**PROBLEM**. In the listing below, how many lines hold "conventional"? Give the number only.
_____
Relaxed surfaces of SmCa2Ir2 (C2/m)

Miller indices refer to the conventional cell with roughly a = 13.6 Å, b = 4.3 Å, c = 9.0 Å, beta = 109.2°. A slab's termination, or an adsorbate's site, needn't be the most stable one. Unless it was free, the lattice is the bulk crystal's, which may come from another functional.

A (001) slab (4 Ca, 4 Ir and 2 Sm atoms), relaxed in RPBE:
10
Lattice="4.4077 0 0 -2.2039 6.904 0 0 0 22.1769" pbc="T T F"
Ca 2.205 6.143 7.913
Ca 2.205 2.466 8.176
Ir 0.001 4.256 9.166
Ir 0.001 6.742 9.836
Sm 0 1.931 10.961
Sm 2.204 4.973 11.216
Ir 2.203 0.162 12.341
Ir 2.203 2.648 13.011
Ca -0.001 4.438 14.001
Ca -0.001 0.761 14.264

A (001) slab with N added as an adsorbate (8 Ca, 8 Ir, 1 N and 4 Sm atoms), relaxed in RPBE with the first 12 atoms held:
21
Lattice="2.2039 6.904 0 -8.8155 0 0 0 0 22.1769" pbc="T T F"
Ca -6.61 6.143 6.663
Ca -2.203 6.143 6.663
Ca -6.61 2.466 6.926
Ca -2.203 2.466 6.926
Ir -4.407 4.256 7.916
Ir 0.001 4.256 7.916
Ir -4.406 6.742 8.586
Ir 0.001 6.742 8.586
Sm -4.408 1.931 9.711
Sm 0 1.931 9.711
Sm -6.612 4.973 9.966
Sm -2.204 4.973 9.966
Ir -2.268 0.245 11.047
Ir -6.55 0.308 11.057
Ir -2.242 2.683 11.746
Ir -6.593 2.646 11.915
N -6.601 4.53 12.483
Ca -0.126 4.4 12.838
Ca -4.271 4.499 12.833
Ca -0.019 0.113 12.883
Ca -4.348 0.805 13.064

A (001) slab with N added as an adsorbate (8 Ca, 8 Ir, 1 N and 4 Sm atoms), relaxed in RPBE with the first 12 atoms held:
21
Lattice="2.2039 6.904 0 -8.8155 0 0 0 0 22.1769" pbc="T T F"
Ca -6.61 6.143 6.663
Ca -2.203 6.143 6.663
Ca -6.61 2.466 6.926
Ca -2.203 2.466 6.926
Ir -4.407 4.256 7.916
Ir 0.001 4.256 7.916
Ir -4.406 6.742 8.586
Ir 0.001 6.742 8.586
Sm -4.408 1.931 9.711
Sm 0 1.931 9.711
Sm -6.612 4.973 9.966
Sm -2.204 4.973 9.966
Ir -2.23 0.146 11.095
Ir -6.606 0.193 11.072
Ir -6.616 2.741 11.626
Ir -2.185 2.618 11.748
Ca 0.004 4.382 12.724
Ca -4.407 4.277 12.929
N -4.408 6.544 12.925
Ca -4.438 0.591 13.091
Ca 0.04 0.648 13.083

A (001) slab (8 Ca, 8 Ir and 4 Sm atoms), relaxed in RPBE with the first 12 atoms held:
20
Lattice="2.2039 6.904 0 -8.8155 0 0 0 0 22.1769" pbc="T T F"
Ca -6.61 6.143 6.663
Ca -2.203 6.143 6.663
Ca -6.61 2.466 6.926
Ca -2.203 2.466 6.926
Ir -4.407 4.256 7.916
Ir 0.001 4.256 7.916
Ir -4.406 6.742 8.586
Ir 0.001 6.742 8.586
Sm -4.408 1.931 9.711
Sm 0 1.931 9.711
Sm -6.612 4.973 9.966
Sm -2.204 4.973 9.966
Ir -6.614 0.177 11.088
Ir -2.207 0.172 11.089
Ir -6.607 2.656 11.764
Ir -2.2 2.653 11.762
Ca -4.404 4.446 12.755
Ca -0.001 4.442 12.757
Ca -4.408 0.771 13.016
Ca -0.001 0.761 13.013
_____
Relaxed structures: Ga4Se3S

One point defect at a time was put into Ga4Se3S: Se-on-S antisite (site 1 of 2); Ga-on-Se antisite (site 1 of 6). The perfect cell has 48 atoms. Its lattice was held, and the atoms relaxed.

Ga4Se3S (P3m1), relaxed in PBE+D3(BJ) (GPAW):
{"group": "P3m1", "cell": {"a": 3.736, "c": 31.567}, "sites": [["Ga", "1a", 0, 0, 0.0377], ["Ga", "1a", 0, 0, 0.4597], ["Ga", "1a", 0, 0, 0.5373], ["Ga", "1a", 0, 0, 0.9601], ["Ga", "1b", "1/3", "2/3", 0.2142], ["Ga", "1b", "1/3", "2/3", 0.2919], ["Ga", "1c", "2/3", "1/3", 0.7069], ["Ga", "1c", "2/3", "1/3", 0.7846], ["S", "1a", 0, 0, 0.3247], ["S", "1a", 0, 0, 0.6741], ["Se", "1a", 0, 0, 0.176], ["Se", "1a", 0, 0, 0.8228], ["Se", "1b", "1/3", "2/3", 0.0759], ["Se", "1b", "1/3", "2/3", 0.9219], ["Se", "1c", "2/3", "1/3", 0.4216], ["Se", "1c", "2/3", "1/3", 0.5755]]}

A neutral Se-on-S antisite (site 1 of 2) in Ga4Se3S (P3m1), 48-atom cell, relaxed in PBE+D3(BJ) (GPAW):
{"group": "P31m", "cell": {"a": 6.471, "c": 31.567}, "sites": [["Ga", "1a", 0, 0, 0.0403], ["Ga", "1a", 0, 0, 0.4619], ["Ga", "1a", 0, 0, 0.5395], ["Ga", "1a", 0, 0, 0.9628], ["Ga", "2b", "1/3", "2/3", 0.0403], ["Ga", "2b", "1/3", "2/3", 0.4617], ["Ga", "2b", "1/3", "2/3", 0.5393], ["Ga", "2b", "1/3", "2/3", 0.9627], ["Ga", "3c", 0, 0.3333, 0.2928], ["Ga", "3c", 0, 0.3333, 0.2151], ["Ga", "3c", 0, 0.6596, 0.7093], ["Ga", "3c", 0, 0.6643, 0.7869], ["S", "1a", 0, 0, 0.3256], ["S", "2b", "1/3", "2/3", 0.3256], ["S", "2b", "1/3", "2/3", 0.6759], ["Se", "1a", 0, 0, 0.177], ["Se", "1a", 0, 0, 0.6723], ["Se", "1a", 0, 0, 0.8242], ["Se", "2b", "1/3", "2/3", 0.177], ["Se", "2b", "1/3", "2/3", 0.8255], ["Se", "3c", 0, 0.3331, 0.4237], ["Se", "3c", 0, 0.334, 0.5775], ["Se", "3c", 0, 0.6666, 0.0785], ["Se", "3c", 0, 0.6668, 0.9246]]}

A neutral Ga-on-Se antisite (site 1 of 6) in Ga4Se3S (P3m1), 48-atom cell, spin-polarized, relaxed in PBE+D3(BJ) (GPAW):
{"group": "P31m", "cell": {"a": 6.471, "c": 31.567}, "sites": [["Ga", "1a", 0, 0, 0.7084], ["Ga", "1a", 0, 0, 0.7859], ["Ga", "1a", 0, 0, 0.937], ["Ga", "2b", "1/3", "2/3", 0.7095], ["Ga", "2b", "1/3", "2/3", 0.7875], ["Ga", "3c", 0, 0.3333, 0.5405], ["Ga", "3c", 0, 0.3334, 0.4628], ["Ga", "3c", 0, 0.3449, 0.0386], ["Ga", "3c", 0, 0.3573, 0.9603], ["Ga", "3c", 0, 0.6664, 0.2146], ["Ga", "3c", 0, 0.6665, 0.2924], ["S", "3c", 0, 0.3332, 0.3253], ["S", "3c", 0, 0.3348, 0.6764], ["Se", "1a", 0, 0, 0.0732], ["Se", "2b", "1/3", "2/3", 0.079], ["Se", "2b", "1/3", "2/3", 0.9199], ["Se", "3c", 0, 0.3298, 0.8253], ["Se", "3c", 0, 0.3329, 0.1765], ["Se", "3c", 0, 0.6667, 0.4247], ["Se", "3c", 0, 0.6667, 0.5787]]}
_____
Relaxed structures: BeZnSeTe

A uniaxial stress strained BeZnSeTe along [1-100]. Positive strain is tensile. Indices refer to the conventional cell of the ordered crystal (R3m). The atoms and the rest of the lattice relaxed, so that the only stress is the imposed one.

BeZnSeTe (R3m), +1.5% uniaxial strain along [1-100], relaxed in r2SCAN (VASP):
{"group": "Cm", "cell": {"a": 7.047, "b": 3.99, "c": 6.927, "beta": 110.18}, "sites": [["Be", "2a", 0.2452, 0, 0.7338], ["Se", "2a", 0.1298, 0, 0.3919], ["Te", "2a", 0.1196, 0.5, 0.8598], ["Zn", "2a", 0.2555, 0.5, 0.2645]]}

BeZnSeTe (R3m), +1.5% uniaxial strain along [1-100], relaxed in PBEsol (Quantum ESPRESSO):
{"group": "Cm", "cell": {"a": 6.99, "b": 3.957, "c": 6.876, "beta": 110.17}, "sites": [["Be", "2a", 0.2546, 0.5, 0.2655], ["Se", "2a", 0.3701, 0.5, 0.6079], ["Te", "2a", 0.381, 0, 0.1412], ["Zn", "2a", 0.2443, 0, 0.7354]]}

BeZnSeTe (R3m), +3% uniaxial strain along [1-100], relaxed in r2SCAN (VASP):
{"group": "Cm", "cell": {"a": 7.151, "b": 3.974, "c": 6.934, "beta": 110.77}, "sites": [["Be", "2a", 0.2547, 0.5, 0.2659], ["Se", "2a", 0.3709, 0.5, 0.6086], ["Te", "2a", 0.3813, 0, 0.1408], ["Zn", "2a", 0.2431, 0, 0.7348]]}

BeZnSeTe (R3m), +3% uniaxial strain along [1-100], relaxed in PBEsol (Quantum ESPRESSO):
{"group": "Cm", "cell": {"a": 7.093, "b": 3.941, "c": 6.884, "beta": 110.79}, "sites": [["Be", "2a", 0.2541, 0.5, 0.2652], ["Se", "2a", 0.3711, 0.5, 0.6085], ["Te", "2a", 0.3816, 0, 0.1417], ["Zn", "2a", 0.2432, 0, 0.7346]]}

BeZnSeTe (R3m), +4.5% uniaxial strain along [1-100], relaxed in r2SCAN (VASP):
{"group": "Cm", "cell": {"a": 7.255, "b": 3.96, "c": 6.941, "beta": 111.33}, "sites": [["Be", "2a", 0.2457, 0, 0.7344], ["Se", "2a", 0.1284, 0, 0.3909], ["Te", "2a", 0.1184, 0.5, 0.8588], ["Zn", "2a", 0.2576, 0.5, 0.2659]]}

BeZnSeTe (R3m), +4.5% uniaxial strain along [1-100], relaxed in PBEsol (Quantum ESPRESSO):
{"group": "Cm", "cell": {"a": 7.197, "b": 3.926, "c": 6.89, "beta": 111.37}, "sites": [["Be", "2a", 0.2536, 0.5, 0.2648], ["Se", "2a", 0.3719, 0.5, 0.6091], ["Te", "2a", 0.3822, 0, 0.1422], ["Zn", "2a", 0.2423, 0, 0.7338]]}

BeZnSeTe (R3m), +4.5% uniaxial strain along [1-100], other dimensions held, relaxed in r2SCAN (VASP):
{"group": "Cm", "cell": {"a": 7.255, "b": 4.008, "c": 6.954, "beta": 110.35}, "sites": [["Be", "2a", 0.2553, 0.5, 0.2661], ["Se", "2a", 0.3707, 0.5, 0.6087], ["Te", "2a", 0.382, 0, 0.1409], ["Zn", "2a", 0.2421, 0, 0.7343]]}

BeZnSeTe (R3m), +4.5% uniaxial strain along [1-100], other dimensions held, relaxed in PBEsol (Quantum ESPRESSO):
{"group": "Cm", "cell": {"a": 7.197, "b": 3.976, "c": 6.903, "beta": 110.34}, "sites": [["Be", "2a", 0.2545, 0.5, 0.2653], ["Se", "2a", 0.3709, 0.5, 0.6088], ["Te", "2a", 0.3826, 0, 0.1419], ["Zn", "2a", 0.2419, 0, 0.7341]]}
_____
**RESPONSE BELOW**. 2